Slowly rebuilding flocks

Rebuilding flocks takes months. After the birds are killed, the houses sit empty for 28 days before they are cleaned and disinfected under a timeline set by the USDA, Martin said. Then it typically takes a week or two to clean and disinfect, he said.

Supply constraints restrict how quickly the chicken houses can be refilled.

The chicken supply chain starts with breeding flocks that produce fertilized eggs that are sent to hatcheries. After hatching, the young birds, called pullets, are kept in specialized chicken houses until they reach sexual maturity at 18 to 20 weeks. Then they are sent to the laying houses, most of which still have cages, where their eggs are collected.

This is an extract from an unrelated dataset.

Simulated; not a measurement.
{"formula": "Ho3Rh3Ga8", "space_group": "Immm", "property": "relaxed structure and formation energy", "method": {"name": "r²SCAN", "program": "our DFT code", "known_error": "On compounds of trivalent lanthanides with 4f in the core in our tests, it missed measured volumes by 1.5% and five formation enthalpies by 0.1 eV per atom on average. Its competing phases and elements may have used one too. Put on one zero, their energies agreed within 0.13 meV per atom in nine of ten, but about one magnetic run in fifty ended in another state."}, "notes": ["A learned potential took the relaxation's first steps, and DFT finished it. No distortion of lower symmetry was looked for, except any that an order of spins or orbitals brings, so the crystal may be unstable against one.", "The hull is built from a list of measured and predicted phases of these elements, in the same method. Most of those were relaxed by a learned potential and then loosely by DFT, which in a few left the potential's cell as it was.", "The states at the Fermi level are averaged over about 0.1 eV.", "A label such as Ho1 counts that element's sites, in the structure's order.", "The formation energy is relative to hcp Ho (taken without spin, though weak 5d moments would lower it by about 20 meV per atom), fcc Rh and α-Ga.", "Our list of phases has no other structure of this formula, so none was compared.", "Ho is calculated as trivalent, with its 4f electrons held in the core, so their moment and levels are left out. Its PAW file is pslibrary's, regenerated with an added f projector that was set by agreement with VASP.", "Holding 4f in the core leaves false steps in formation energy from one lanthanide to the next. The energy above the hull mostly cancels these steps. A frozen 4f shell overstates the lanthanides' contraction. In our r²SCAN tests against measured cells, insulators' volumes were typically 2% too large with Pr or Nd and 1 to 2% too small with Dy to Tm, against 0.5% too large with Y, La or Lu."], "structure": {"cell": {"a": 4.152, "b": 9.697, "c": 12.24}, "sites": [["Ho", "2a", 0, 0, 0], ["Ho", "4i", 0, 0, 0.3305], ["Rh", "2d", 0.5, 0, 0.5], ["Rh", "4h", 0, 0.2225, 0.5], ["Ga", "8l", 0, 0.2826, 0.1228], ["Ga", "8l", 0, 0.3699, 0.3296]], "relaxed_in": "r²SCAN", "before_relaxation": {"source": "a calculated one from the Materials Project", "space_group": "Immm", "cell": {"a": 4.196, "b": 9.904, "c": 12.249}, "sites": [["Ho", "2a", 0, 0, 0], ["Ho", "4i", 0, 0, 0.3277], ["Rh", "2d", 0.5, 0, 0.5], ["Rh", "4h", 0, 0.2147, 0.5], ["Ga", "8l", 0, 0.2861, 0.125], ["Ga", "8l", 0, 0.3716, 0.3351]]}}, "values": {"formation_energy_eV_per_atom": -0.79, "energy_above_hull_meV_per_atom": 38, "band_gap_eV": 0.0, "states_at_fermi_level_per_eV_per_atom": 0.51, "unenhanced_sommerfeld_coefficient_mJ_per_K2_per_mol_of_atoms": 1.2, "density_g_per_cm3": 9.17, "volume_Å3_per_atom": 17.6, "magnetic_order_without_4f_moments": "none", "dimensions_of_bonding": 3, "is_polar": false, "nearest_neighbours_Å": {"Ga–Ga": 2.52, "Rh–Ga": 2.53, "Ho–Rh": 2.94, "Ho–Ga": 3.01}, "neighbours": {"Ho1": "12 Ga (4 at 3.13 and 8 at 3.20 Å) and 4 Rh at 3.40 Å", "Ho2": "4 Rh (2 at 2.94 and 2 at 2.99 Å) and 8 Ga (4 at 3.01 and 4 at 3.12 Å)", "Rh1": "4 Ga at 2.59 Å, 4 Ho at 2.94 Å and 4 Rh at 2.99 Å [distorted cuboctahedron]", "Rh2": "6 Ga (2 at 2.53 and 4 at 2.56 Å), 4 Ho (2 at 2.99 and 2 at 3.40 Å) and 2 Rh at 2.99 Å", "Ga1": "3 Rh (2 at 2.56 and 1 at 2.59 Å), 4 Ga (2 at 2.61, 1 at 2.67 and 1 at 3.01 Å) and 3 Ho (2 at 3.01 and 1 at 3.13 Å)", "Ga2": "4 Ga (1 at 2.52, 2 at 2.61 and 1 at 2.67 Å), 1 Rh at 2.53 Å and 4 Ho (2 at 3.12 and 2 at 3.20 Å)"}, "lowest_mixture_of_other_formulas": [{"formula": "Ho2Rh3Ga9", "space_group": "Cmcm", "share_of_atoms": 0.393, "formation_energy_eV_per_atom": -0.767, "structure_is_from": "the Materials Project"}, {"formula": "Ho2Rh3Ga5", "space_group": "Ibam", "share_of_atoms": 0.332, "formation_energy_eV_per_atom": -0.876, "structure_is_from": "OQMD"}, {"formula": "Ho3RhGa5", "space_group": "P-62m", "share_of_atoms": 0.276, "formation_energy_eV_per_atom": -0.854, "structure_is_by_analogy": true}], "energy_above_that_mixture_meV_per_atom": 38}, "notes_on_the_results": {"notes": ["The relaxed crystal is itself among the listed phases, one from the Materials Project, and the Materials Project or the COD lists a sample in its space group.", "No lower state came from starting with parallel or opposed spins."]}, "run_times": {"relaxation_and_ground_state": ["The learned potential PET-OMat, first guess at the structure, which DFT may not use (14 atoms): 9 s on 4 vCPUs (AMD EPYC).", "Our DFT code, r²SCAN single point, 8 runs (14 atoms): from 15 s (144 k-points, light settings) to 36 s (135 k-points, spin-polarised, light settings) on 4 vCPUs (AMD EPYC), summing to 3.3 min.", "Our DFT code, r²SCAN single point, 5 runs: from 16 s (14 atoms, 375 k-points) to 38 s (28 atoms, 72 k-points, spin-polarised, light settings) on 16 vCPUs (AMD EPYC), summing to 2.3 min.", "Our DFT code, r²SCAN relaxation (14 atoms, 160 k-points, 6 steps): 16 s on 16 vCPUs (AMD EPYC).", "Our DFT code, r²SCAN single point with band energies (14 atoms, 192 k-points, bands at 166 k-points): 17 s on 16 vCPUs (AMD EPYC).", "Together these used 59 vCPU-minutes."]}}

The system doesn’t have a lot of extra capacity to make up for sudden, catastrophic losses, Herr said.

“It is a very structured, scheduled process,” he said. “The birds that start laying today, in 18 to 20 months you know that they will be going out the door, and their replacements are scheduled both with the hatchery and the pullet-raising operations.”

Officials at two of Lancaster County’s biggest egg producers, Kreider Farms and Esbenshade Farms, either were not available or declined to comment about progress they had made since their loss of their flocks in April.

Farmers and companies like Kreider and Esbenshade are eligible for federal compensation. Pennsylvania was the only state to launch its own program to compensate growers, including $25 million to replace lost income, Herr said.

“We’ve used about half of that money so far and are banking some of it for hopefully not using it this spring,” he said.